Queer Places:
1 Mill Ln, Adderbury OX17 3LP, UK
37 Lansdowne Rd, London W11 2LQ, UK
University of Oxford, Oxford, Oxfordshire OX1 3PA
Charles Anthony Raven Crosland (29 August 1918 – 19 February 1977), also known as Tony Crosland or C. A. R. Crosland, was a British Labour Party politician and author. He served as Member of Parliament for South Gloucestershire (1950–55) and later for Great Grimsby (1959–77).
Throughout Crosland's career he served as Economic Secretary to the Treasury (1964), Minister of State for Economic Affairs (1964–65), Secretary of State for Education and Science (1965–67), President of the Board of Trade (1967–69), Secretary of State for Local Government and Regional Planning (1969–70), Secretary of State for the Environment (1974–76) and Foreign Secretary (1976-77).

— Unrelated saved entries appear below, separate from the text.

BL ZrCu2S4 by ML-r²SCAN+rVV10 (remark: this method failed a lab check) -> work of adhesion 0.357 J/m^2
bilayer Rh3Te4 by ML-r²SCAN+rVV10 (remark: this method failed a lab check) -> work of adhesion 0.702 J/m^2
bilayer NbOsSe4 by ML-r²SCAN+rVV10 (remark: this method failed a lab check) -> work of adhesion 0.366 J/m^2
BL Ta3SiTe6 by ML-r²SCAN+rVV10 (remark: this method failed a lab check) -> work of adhesion 0.362 J/m^2
BL CaSeO3 by ML-r²SCAN+rVV10 (remark: this method failed a lab check) -> work of adhesion 0.311 J/m^2
bilayer Ta2AgS4 by ML-r²SCAN+rVV10 (remark: this method failed a lab check) -> work of adhesion 0.404 J/m^2
bilayer Li2WSe4 by ML-r²SCAN+rVV10 (remark: this method failed a lab check) -> work of adhesion 0.205 J/m^2
BL La2Se2S by ML-r²SCAN+rVV10 (remark: this method failed a lab check) -> work of adhesion 0.315 J/m^2
BL CoTeS3 by ML-r²SCAN+rVV10 (remark: this method failed a lab check) -> work of adhesion 0.452 J/m^2
BL TaSeCl by ML-r²SCAN+rVV10 (remark: this method failed a lab check) -> work of adhesion 0.289 J/m^2
BL LuTe3 by ML-r²SCAN+rVV10 (remark: this method failed a lab check) -> work of adhesion 0.391 J/m^2
BL YGaI by ML-r²SCAN+rVV10 (remark: this method failed a lab check) -> work of adhesion 0.236 J/m^2
BL CdCl2 by ML-r²SCAN+rVV10 (remark: this method failed a lab check) -> work of adhesion 0.181 J/m^2
BL CdSe2 by ML-r²SCAN+rVV10 (remark: this method failed a lab check) -> work of adhesion 0.351 J/m^2
BL ThTe2I2 by ML-r²SCAN+rVV10 (remark: this method failed a lab check) -> work of adhesion 0.214 J/m^2
BL TlSe3 by ML-r²SCAN+rVV10 (remark: this method failed a lab check) -> work of adhesion 0.367 J/m^2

A prominent socialist intellectual, Crosland was a Labour Party revisionist on the right, as an intellectual leader of Gaitskellism. His influential book The Future of Socialism (1956) argued against many Marxist notions and Labour Party orthodoxy that public ownership was essential to make socialism work. He offered positive alternatives to both the right and left-wing of the Labour Party of his day. He questioned the need for public ownership of the means of production, often considered a socialist formulation, and argued instead for making the highest priority the end of poverty and improved public services. He led the Labour campaign to replace grammar schools with comprehensive schools that did use the Eleven-plus for the selection of pupils. In a brief period as foreign secretary, he promoted détente with the Soviet Union. He died suddenly in 1977 of a cerebral haemorrhage, aged 58.

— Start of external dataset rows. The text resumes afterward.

Estimates from a network trained on simulations (not first-principles results)

ML-r2SCAN+U shifted to the HSE06 gap gives tetragonal MnCrSnO6 (P42nm) a refractive index at 589 nm of 2.79.
ML-r2SCAN+U shifted to the HSE06 gap predicts that BaCaFeWO6 (P2) has a refractive index at 589 nm of 2.32.
ML-r2SCAN shifted to the HSE06 gap gives Sr5(BO3)3Br (C2221) a refractive index at 589 nm of 1.72.
ML-r2SCAN+rVV10 shifted to the HSE06 gap predicts that trigonal Ca5Te4S (P32) has a refractive index at 589 nm of 2.54.
ML-r2SCAN+rVV10 shifted to the HSE06 gap predicts that K2Te3RuO (Immm) has a refractive index at 589 nm of 3.20.
ML-r2SCAN shifted to the HSE06 gap predicts that trigonal NiRuF6 (P-31c) has a refractive index at 589 nm of 1.80.
ML-r2SCAN+U shifted to the HSE06 gap predicts that monoclinic Tl2CuMnO4 (P2/m) has a refractive index at 589 nm of 3.06.
ML-r2SCAN+rVV10 shifted to the HSE06 gap gives monoclinic TiV4GeO14 (P21) a refractive index at 589 nm of 2.16.
ML-r2SCAN+U shifted to the HSE06 gap gives orthorhombic CsLuFeO3 (Cmcm) a refractive index at 589 nm of 1.97.
ML-r2SCAN shifted to the HSE06 gap gives triclinic Tl5Ga5Si2Ge3O20 (P-1) a refractive index at 589 nm of 1.90.
ML-r2SCAN shifted to the HSE06 gap predicts that MgZn2H6 (P42/mnm) has a refractive index at 589 nm of 1.96.
ML-r2SCAN+rVV10 shifted to the HSE06 gap gives trigonal FrKTeBi (P-3m1) a refractive index at 589 nm of 3.04.
ML-r2SCAN+rVV10 shifted to the HSE06 gap predicts that triclinic C13H4Se2Zn5 (P-1) has a refractive index at 589 nm of 2.40.
ML-r2SCAN shifted to the HSE06 gap gives monoclinic Li3ScV2Se6 (C2/m) a refractive index at 589 nm of 2.71.
ML-r2SCAN shifted to the HSE06 gap predicts that Cs2NaAlO3 (Imm2) has a refractive index at 589 nm of 1.77.
ML-r2SCAN+rVV10 shifted to the HSE06 gap gives hexagonal CsAs4O6I (P6/mmm) a refractive index at 589 nm of 2.10.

Surrogate-model predictions for known or invented materials.

With ML-HSE06, we obtain for C14H18F4I2N2S2 (P-1) a predicted minimum direct band gap of 4.4 eV.
With ML-r²SCAN, we obtain for hexagonal CsZn(CO3)F (P-6m2) a predicted minimum direct band gap of 4.6 eV.
Calculations on rhombohedral Ni3VO5 (R-3m) with ML-HSE06 yield a predicted minimum direct band gap of 2.8 eV.
With ML-HSE06, we obtain for tetragonal CsGa2Sr2Cl7 (I4/mmm) a predicted minimum direct band gap of 3.4 eV.
With ML-r2SCAN+rVV10, we obtain for monoclinic C20H14F2 (P21/c) a predicted minimum direct band gap of 2.6 eV.
Calculations on trigonal Sr2TeBr2 (P-3m1) with ML-r2SCAN+rVV10 yield a predicted minimum direct band gap of 3.7 eV.
With ML-rev-vdW-DF2, we obtain for Li5YSn14Se7S11 (P3m1) a predicted minimum direct band gap of 0.7 eV.
Calculations on RhInO3 perovskite with ML-r2SCAN+U yield a predicted minimum direct band gap of 1.2 eV.
With ML-r2SCAN+rVV10, we obtain for tetragonal Rb3TlBr4 (I4/mmm) a predicted minimum direct band gap of 3.7 eV.
With ML-r2SCAN+rVV10, we obtain for monoclinic C6H7NF6S2 (P2) a predicted minimum direct band gap of 3.9 eV.
With ML-r2SCAN+rVV10, we obtain for cubic BaGe2Se5 (Fd-3m) a predicted minimum direct band gap of 1.7 eV.
Calculations on cubic Rb12SiTe3F10 (Im-3m) with ML-HSE06 yield a predicted minimum direct band gap of 3.2 eV.
With ML-r2SCAN+rVV10, we obtain for tetragonal Hf2Be2Cd2S9 (P41212) a predicted minimum direct band gap of 1.3 eV.
With ML-HSE06, we obtain for Ba3Cr2HfO9 (C2) a predicted minimum direct band gap of 2.4 eV.
Calculations on orthorhombic BaGe2TeSe2 (Pnma) with ML-r2SCAN+rVV10 yield a predicted minimum direct band gap of 1.1 eV.
Calculations on monoclinic Sr2Ag2ThS5 (C2/m) with ML-r²SCAN yield a predicted minimum direct band gap of 1.8 eV.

tetragonal SnO2 (100) on tetragonal Pb2ZrTiO6 (110) [perovskite (100)] by ML-r2SCAN+rVV10 → interface dipole Δ 1.62 eV
tetragonal AgGaSe2 (110) on trigonal B2O3 (01-11) by ML-r2SCAN+rVV10 → interface dipole Δ 0.08 eV
hexagonal K3As (10-10) on hexagonal InGaO3 (0001) by ML-r2SCAN+rVV10 → interface dipole Δ -2.25 eV
trigonal SiTe2 (0001) on trigonal Ag2BaS2 (0001) by ML-r2SCAN+rVV10 → interface dipole Δ -0.16 eV
Fd-3m LuRh2(100) on Fddd InOF(011) by ML-r2SCAN+rVV10 → interface dipole Δ -1.08 eV
trigonal Ti2O (0001) on cubic RbCl (100) by ML-r2SCAN+rVV10 → interface dipole Δ 3.44 eV
tetragonal ZnIn2Se4 (100) on trigonal BaSb2O6 (10-11), fit 2 by ML-r2SCAN+rVV10 → interface dipole Δ 0.55 eV
cubic RbF (100) on cubic ZnGa2O4 (100) by ML-r2SCAN+rVV10 → interface dipole Δ -2.79 eV
6H SiC (10-10) on cubic Cu3TaSe4 (100) by ML-r2SCAN+rVV10 → interface dipole Δ 0.93 eV
Fd-3m Ge(100) on F-43m TiPtSn(110) by ML-r2SCAN+rVV10 → interface dipole Δ 0.23 eV
tetragonal TaO2 (100) on cubic Xe (100), fit 2 by ML-r2SCAN+rVV10 → interface dipole Δ 0.30 eV
R-3m CaGa2As2(11-20) on I-42d CdGeAs2(101), fit 2 by ML-r2SCAN+rVV10 → interface dipole Δ -0.63 eV
monoclinic NdSe2 (100) on tetragonal SnO2 (110) by ML-r2SCAN+rVV10 → interface dipole Δ -0.77 eV
Im-3m Cs(100) on R3m BaTiO3(11-20), fit 2 by ML-r2SCAN+rVV10 → interface dipole Δ -1.67 eV
monoclinic HfSe3 (001) on orthorhombic GeAsSe (001) by ML-r2SCAN+rVV10 → interface dipole Δ -0.05 eV
cubic ThN (100) on orthorhombic Cu2MgSiS4 (110) by ML-r2SCAN+rVV10 → interface dipole Δ -0.96 eV
cubic KBr (110) on tetragonal Cu2WS4 (001) by ML-r2SCAN+rVV10 → interface dipole Δ -0.02 eV
cubic Y2Ti2O7 (110) on orthorhombic ScAlO3 (100) by ML-r2SCAN+rVV10 → interface dipole Δ -0.63 eV
tetragonal SnO2 (110) on tetragonal CuGaS2 (110) by ML-r2SCAN+rVV10 → interface dipole Δ 0.50 eV
hexagonal Mg (10-10) on orthorhombic Cd2GeAs4 (100) by ML-r2SCAN+rVV10 → interface dipole Δ -0.98 eV
InSe (0001) (P-6m2) on tetragonal SrMoO4 (001) by ML-r2SCAN+rVV10 → interface dipole Δ -0.03 eV
hexagonal NdGa2 (10-12) on monoclinic CuNbO3 (110) by ML-r2SCAN+rVV10 → interface dipole Δ -1.53 eV
hexagonal Re (0001) on cubic RuSi (100) by ML-r2SCAN+rVV10 → interface dipole Δ 0.39 eV
tetragonal Cu2ZnSiTe4 (001) on hexagonal SrIn2P2 (0001) by ML-r2SCAN+rVV10 → interface dipole Δ -0.10 eV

Early in his life Crosland had numerous affairs, including with Roy Jenkins.[8][9][10]
Crosland married Hilary Sarson in November 1952, divorcing after five years, though the marriage had effectively ended after a year. Crosland had numerous affairs with other women. He remarried on 7 February 1964 to Susan Catling, an American from Baltimore resident in London whom he had met in 1956,[11] and, in contrast to his first marriage, this was very happy and content. Susan Crosland was a successful journalist and writer. There were no children of either marriage, although Crosland's second wife had two daughters from a previous marriage.[12] He persuaded his step-daughters to abandon their elite private schools to attend Holland Park Comprehensive.[13] Susan Crosland died on 26 February 2011.[14]
Crosland was a keen football fan and an avid viewer of the television show Match of the Day. He insisted on taking the then American Secretary of State Henry Kissinger, a well known football fan, to Blundell Park to watch Grimsby Town play Gillingham in April 1976 when the two met for the first time.[15] In December 1976, when Kissinger bowed out after the Republican defeat, he went with Crosland to watch a football match at Stamford Bridge between Chelsea and Wolverhampton Wanderers.[15]